PCA_TS: Principal component analysis for vector time series
In HDTSA: High Dimensional Time Series Analysis Tools

PCA_TS

R Documentation

Principal component analysis for vector time series

Description

PCA_TS() seeks for a contemporaneous linear transformation for a multivariate time series such that the transformed series is segmented into several lower-dimensional subseries:

{\bf y}_t={\bf Ax}_t,

where {\bf x}_t is an unobservable p \times 1 weakly stationary time series consisting of q\ (\geq 1) both contemporaneously and serially uncorrelated subseries. See Chang, Guo and Yao (2018).

Usage

PCA_TS(
  Y,
  lag.k = 5,
  opt = 1,
  permutation = c("max", "fdr"),
  thresh = FALSE,
  delta = 2 * sqrt(log(ncol(Y))/nrow(Y)),
  prewhiten = TRUE,
  m = NULL,
  beta,
  control = list()

※

YOUR ASSIGNMENT – In one or two sentences, explain what kind of transformation PCA_TS() seeks according to the PCA_TS documentation, and what that transformation is meant to achieve.

※

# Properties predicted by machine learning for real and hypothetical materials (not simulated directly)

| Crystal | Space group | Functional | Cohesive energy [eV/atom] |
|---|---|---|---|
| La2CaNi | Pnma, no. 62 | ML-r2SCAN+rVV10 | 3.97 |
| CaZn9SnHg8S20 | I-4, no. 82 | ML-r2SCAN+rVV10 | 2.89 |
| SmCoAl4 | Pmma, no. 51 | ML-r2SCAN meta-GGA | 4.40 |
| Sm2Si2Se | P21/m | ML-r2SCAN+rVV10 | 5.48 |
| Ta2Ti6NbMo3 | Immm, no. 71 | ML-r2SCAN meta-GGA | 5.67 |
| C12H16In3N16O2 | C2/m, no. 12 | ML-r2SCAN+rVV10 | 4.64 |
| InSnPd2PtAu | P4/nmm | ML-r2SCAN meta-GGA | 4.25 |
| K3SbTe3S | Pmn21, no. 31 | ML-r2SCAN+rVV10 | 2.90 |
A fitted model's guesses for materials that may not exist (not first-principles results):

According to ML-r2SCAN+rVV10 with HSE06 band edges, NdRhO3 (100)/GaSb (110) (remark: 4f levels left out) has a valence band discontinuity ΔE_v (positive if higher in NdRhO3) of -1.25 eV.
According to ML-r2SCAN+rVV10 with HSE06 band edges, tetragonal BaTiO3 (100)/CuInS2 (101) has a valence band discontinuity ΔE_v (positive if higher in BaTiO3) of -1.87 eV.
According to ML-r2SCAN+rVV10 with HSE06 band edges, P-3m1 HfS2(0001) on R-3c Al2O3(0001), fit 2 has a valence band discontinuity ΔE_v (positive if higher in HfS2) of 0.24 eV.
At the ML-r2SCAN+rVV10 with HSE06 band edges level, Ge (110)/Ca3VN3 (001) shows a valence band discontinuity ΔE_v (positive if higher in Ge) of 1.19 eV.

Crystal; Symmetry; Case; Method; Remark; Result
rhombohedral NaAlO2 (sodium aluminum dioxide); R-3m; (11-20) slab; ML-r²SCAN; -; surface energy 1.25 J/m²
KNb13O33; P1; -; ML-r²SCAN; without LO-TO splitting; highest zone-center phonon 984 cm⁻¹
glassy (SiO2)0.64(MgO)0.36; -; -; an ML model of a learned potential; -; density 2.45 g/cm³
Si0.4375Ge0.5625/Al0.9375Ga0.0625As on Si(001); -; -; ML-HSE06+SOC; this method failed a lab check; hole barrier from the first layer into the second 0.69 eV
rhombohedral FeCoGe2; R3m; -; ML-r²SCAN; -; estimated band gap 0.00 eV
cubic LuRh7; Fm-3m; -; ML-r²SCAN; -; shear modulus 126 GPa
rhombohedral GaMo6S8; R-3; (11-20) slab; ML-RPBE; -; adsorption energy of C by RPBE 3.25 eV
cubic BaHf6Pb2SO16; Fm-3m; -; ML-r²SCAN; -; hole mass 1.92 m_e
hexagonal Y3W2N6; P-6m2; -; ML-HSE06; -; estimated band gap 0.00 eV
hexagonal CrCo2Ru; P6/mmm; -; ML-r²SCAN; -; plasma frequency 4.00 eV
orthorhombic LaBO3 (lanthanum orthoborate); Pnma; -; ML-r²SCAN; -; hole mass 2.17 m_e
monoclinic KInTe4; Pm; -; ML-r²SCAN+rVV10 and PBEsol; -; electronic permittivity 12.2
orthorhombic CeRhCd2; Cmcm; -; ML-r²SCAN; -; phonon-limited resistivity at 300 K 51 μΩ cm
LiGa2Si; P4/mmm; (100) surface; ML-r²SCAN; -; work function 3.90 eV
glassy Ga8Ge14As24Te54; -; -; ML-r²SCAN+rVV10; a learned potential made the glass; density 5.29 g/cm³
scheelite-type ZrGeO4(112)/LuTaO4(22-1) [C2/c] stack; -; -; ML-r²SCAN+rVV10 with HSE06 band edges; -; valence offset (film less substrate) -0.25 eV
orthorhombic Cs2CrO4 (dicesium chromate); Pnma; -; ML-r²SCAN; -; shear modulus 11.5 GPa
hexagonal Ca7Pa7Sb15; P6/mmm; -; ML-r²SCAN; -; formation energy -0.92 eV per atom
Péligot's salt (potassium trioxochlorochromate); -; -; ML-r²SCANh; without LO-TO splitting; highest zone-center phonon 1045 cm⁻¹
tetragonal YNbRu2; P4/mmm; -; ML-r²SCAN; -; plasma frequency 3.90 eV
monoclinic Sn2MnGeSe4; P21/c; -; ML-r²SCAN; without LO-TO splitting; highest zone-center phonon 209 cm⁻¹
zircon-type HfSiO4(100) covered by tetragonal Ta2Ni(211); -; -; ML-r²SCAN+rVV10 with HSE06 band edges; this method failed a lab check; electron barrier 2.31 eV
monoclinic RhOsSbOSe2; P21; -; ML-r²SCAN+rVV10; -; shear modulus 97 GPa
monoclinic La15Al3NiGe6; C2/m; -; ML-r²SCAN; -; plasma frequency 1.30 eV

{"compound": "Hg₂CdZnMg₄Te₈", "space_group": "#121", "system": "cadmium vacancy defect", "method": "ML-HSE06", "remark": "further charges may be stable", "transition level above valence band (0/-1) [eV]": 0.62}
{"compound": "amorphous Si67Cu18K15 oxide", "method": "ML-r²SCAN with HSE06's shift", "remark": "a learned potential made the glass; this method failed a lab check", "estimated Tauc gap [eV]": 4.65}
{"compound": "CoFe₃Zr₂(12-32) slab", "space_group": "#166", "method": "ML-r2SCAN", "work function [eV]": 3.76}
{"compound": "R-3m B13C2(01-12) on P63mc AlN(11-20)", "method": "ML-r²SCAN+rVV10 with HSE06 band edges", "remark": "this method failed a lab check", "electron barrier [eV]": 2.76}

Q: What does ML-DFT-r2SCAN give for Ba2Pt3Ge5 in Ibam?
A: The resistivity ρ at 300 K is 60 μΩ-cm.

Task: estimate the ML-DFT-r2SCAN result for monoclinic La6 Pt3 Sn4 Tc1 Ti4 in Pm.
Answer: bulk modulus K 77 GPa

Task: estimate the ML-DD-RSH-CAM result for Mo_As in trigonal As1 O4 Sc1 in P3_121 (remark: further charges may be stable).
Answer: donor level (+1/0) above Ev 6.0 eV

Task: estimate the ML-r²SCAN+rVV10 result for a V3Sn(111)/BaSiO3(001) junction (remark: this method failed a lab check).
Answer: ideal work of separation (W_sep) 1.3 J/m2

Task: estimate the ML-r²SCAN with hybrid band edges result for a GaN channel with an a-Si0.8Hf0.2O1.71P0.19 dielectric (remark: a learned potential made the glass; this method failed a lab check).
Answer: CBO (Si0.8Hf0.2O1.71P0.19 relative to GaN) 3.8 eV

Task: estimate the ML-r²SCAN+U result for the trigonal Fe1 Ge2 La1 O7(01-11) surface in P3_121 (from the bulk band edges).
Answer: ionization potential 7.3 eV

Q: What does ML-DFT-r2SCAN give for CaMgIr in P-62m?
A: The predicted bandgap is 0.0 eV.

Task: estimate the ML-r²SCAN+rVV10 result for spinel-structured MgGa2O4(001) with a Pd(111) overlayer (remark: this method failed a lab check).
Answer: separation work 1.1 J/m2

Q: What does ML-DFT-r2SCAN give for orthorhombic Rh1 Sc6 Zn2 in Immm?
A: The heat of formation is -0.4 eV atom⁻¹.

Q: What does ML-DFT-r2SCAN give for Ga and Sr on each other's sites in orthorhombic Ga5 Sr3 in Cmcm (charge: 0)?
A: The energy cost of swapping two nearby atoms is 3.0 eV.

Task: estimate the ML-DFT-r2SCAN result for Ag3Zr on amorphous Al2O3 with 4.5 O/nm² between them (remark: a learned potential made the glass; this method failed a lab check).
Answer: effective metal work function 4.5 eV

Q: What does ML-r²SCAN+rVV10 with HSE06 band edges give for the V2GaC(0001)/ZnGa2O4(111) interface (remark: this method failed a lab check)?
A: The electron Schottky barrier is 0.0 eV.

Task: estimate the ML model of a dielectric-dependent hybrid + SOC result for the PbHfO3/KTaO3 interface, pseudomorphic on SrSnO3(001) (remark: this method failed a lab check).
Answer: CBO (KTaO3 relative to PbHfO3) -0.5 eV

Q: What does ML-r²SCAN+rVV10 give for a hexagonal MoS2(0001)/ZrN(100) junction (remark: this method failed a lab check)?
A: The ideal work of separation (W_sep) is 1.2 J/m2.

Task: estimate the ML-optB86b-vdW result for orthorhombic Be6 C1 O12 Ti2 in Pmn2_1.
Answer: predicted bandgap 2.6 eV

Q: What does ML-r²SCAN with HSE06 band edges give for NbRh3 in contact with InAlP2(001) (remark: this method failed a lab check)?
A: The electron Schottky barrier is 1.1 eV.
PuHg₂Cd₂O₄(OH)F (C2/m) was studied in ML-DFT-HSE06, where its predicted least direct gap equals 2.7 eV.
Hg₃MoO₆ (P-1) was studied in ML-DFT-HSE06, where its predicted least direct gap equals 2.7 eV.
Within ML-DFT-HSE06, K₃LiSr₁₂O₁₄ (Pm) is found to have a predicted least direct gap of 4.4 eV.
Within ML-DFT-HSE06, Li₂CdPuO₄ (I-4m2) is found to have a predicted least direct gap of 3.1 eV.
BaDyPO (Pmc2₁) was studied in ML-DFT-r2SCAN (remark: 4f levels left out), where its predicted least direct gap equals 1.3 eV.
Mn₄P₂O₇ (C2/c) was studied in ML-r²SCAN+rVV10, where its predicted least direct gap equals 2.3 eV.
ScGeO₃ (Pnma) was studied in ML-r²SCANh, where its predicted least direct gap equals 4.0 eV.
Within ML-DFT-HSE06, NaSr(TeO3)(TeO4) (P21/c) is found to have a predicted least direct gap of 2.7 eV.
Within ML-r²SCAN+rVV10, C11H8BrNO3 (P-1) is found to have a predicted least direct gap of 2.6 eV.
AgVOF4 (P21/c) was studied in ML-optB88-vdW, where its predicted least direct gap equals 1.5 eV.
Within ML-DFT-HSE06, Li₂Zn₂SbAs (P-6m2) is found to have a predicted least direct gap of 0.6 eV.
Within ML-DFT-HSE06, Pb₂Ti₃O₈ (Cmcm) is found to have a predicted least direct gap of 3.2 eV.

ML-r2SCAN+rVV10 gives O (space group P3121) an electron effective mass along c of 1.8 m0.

※

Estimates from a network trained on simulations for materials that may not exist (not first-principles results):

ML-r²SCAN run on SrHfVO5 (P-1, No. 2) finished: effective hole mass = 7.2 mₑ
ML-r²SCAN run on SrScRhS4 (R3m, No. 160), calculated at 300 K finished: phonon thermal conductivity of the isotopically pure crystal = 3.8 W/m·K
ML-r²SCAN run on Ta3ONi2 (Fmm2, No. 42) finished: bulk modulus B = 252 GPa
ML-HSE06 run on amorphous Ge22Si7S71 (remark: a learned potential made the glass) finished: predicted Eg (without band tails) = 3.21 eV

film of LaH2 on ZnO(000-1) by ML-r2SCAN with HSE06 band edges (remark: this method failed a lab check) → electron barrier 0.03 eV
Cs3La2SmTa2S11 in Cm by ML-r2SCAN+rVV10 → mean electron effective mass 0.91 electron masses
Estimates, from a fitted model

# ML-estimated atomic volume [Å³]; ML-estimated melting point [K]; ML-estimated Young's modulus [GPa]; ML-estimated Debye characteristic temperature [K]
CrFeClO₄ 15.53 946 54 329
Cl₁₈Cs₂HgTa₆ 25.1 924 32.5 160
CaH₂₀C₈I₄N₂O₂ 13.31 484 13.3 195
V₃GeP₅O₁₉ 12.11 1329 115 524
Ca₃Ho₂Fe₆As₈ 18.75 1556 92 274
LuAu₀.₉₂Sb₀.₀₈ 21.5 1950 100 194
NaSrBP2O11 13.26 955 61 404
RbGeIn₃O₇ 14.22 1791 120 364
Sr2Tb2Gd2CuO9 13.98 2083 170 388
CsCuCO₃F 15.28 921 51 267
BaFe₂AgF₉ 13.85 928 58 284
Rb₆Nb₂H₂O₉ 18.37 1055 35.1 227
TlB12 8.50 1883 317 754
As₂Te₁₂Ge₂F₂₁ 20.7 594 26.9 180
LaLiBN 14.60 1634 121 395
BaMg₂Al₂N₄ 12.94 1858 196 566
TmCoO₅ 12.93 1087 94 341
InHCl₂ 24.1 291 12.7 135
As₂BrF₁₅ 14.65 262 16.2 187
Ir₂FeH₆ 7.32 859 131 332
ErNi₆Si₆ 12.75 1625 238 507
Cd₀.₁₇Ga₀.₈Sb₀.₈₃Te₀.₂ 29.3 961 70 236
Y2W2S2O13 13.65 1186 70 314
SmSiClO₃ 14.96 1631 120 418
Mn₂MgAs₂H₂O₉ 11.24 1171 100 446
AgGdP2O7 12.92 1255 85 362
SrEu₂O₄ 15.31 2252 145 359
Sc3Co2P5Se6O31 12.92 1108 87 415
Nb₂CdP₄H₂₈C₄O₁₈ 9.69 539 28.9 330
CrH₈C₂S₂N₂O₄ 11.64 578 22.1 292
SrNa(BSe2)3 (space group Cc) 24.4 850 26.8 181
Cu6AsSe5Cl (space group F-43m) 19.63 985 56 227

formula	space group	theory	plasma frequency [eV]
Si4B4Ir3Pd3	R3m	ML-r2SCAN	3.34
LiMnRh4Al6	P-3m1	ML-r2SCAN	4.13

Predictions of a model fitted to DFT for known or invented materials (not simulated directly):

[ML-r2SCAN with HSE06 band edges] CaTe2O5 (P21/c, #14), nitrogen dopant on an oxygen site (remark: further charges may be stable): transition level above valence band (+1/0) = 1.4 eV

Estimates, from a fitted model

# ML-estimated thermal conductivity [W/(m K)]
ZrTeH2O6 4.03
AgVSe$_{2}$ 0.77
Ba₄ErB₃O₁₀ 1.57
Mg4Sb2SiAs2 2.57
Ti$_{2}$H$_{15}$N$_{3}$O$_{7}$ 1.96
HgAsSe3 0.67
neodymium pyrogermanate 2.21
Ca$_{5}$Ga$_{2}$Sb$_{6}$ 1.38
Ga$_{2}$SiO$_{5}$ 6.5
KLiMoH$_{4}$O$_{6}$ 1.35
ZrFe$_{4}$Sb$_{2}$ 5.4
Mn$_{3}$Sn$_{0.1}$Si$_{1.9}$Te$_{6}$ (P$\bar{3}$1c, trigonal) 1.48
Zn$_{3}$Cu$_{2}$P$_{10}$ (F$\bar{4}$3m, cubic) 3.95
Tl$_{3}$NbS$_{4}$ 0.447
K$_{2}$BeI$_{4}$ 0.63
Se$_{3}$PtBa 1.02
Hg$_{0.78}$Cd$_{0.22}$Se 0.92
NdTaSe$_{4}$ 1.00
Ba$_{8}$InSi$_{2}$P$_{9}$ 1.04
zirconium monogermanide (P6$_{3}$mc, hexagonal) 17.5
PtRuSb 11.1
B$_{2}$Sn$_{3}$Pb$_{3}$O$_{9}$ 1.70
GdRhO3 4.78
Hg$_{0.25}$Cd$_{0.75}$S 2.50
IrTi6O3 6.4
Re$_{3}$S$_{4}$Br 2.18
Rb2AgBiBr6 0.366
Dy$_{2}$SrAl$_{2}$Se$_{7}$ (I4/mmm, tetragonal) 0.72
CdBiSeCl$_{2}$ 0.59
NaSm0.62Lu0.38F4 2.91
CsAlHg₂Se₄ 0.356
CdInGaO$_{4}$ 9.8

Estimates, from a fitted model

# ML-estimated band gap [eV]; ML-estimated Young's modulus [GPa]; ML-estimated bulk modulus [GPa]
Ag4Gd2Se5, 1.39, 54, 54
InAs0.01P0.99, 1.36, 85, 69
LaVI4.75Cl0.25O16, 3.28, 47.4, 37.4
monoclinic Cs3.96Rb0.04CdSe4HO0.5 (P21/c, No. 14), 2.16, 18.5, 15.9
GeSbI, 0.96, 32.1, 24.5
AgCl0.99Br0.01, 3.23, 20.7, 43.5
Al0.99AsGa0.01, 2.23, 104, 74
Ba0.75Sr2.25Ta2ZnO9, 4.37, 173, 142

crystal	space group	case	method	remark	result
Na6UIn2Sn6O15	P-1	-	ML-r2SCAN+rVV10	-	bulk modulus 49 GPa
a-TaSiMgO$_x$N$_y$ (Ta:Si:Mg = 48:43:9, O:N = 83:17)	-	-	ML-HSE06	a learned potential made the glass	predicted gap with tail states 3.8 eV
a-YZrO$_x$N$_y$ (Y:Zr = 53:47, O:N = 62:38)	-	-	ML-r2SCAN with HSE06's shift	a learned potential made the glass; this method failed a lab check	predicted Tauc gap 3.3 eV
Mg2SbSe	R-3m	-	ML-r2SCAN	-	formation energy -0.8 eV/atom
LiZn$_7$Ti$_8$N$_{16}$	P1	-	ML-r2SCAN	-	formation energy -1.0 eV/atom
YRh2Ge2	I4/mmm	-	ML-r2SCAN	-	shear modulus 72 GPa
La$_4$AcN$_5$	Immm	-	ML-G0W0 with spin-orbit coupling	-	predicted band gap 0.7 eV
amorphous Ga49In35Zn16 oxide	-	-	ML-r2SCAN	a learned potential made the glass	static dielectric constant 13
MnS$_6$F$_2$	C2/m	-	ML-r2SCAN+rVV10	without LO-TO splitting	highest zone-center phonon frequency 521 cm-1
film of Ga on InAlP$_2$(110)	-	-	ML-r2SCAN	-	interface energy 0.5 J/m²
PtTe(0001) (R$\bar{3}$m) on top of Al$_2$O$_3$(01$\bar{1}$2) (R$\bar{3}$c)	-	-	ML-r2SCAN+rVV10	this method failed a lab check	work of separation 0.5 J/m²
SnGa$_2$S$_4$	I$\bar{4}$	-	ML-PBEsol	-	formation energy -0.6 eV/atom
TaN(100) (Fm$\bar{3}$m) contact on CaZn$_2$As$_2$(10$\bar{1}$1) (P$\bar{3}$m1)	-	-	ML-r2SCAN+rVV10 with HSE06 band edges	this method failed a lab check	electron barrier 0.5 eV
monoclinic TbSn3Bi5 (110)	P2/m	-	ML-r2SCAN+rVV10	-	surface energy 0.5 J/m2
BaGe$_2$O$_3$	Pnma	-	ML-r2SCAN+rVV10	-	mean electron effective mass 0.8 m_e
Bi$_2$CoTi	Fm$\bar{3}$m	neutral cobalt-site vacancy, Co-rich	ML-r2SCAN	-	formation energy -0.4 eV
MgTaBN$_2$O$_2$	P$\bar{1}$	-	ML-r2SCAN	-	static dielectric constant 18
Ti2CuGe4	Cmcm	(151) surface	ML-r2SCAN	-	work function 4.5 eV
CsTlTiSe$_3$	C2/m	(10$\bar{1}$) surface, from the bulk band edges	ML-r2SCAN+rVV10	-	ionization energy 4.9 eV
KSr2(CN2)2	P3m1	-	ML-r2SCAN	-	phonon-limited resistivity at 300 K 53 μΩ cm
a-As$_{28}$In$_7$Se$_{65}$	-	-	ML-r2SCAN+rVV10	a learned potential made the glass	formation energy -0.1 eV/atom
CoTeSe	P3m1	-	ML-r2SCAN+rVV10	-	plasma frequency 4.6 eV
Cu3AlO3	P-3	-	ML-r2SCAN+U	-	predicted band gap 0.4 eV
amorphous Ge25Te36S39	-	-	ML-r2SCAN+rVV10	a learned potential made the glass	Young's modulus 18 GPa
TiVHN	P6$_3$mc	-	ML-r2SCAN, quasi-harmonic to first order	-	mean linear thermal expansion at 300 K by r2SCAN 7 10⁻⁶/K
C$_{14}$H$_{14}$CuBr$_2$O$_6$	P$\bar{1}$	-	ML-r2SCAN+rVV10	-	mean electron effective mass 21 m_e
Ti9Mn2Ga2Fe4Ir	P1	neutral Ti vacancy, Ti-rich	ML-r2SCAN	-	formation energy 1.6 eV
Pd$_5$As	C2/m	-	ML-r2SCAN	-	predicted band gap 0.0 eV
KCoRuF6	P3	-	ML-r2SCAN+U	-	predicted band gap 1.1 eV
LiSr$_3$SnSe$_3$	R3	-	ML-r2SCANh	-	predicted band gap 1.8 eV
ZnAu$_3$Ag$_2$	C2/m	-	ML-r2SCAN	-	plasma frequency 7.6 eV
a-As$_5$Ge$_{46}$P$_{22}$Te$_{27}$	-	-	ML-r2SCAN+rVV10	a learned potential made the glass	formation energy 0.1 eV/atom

※

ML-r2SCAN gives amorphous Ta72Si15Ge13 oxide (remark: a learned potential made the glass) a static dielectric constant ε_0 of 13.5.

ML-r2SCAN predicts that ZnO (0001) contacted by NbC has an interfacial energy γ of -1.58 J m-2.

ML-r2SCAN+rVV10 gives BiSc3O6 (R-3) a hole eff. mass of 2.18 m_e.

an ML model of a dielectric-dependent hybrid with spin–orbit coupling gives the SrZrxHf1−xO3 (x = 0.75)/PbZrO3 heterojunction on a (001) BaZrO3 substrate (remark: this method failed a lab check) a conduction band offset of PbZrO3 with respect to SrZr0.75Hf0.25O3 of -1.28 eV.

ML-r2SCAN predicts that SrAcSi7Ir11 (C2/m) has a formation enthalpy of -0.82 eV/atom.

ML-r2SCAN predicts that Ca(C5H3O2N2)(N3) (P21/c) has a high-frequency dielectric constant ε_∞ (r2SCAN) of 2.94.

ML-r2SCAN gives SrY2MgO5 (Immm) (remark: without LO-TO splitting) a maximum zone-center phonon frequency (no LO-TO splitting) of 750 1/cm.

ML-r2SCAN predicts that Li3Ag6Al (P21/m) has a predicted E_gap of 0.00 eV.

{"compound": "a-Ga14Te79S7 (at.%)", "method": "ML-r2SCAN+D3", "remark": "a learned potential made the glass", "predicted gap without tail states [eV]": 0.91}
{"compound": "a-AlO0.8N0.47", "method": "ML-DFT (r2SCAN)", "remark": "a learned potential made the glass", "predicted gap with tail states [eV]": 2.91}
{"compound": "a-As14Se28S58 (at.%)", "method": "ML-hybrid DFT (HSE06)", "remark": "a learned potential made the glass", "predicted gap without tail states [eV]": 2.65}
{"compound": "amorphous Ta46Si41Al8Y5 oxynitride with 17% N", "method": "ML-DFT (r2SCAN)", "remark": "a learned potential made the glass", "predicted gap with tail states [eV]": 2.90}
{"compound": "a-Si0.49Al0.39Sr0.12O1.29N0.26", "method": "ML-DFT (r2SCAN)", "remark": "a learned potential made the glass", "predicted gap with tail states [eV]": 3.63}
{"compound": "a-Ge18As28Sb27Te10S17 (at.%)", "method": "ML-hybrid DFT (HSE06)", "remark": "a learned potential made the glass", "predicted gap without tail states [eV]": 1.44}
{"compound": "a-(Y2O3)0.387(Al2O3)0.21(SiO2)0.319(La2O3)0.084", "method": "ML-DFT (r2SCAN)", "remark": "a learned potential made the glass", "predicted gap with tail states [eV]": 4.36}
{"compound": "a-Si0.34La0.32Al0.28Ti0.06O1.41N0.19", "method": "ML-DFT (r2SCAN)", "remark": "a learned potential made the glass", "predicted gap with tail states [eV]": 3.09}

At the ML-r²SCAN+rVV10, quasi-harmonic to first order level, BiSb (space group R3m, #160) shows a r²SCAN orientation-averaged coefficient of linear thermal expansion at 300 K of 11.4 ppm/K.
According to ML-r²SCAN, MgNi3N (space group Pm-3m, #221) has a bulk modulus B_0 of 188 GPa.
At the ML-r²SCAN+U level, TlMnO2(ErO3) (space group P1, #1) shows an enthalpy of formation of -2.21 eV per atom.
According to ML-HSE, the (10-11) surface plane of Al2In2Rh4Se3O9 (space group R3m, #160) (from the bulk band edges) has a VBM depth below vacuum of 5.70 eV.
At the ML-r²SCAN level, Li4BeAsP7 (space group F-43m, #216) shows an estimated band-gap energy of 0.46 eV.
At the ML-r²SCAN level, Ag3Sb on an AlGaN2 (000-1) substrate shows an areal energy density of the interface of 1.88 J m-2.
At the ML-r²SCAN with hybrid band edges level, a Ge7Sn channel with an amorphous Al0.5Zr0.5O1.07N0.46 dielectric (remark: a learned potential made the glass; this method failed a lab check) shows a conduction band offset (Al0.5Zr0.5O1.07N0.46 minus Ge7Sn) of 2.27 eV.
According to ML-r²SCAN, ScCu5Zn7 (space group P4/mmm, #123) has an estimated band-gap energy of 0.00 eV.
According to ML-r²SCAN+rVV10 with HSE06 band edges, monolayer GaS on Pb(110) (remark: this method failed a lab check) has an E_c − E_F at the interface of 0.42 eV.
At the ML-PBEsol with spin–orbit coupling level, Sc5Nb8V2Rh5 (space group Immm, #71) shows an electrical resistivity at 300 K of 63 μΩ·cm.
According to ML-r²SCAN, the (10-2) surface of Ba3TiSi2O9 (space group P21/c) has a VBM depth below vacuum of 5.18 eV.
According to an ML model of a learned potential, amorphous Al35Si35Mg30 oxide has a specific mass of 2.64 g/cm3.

※

ANSWER TO THIS EXERCISE – PCA_TS() seeks a contemporaneous linear transformation for a multivariate time series. The transformation is meant to segment the transformed series into several lower-dimensional subseries.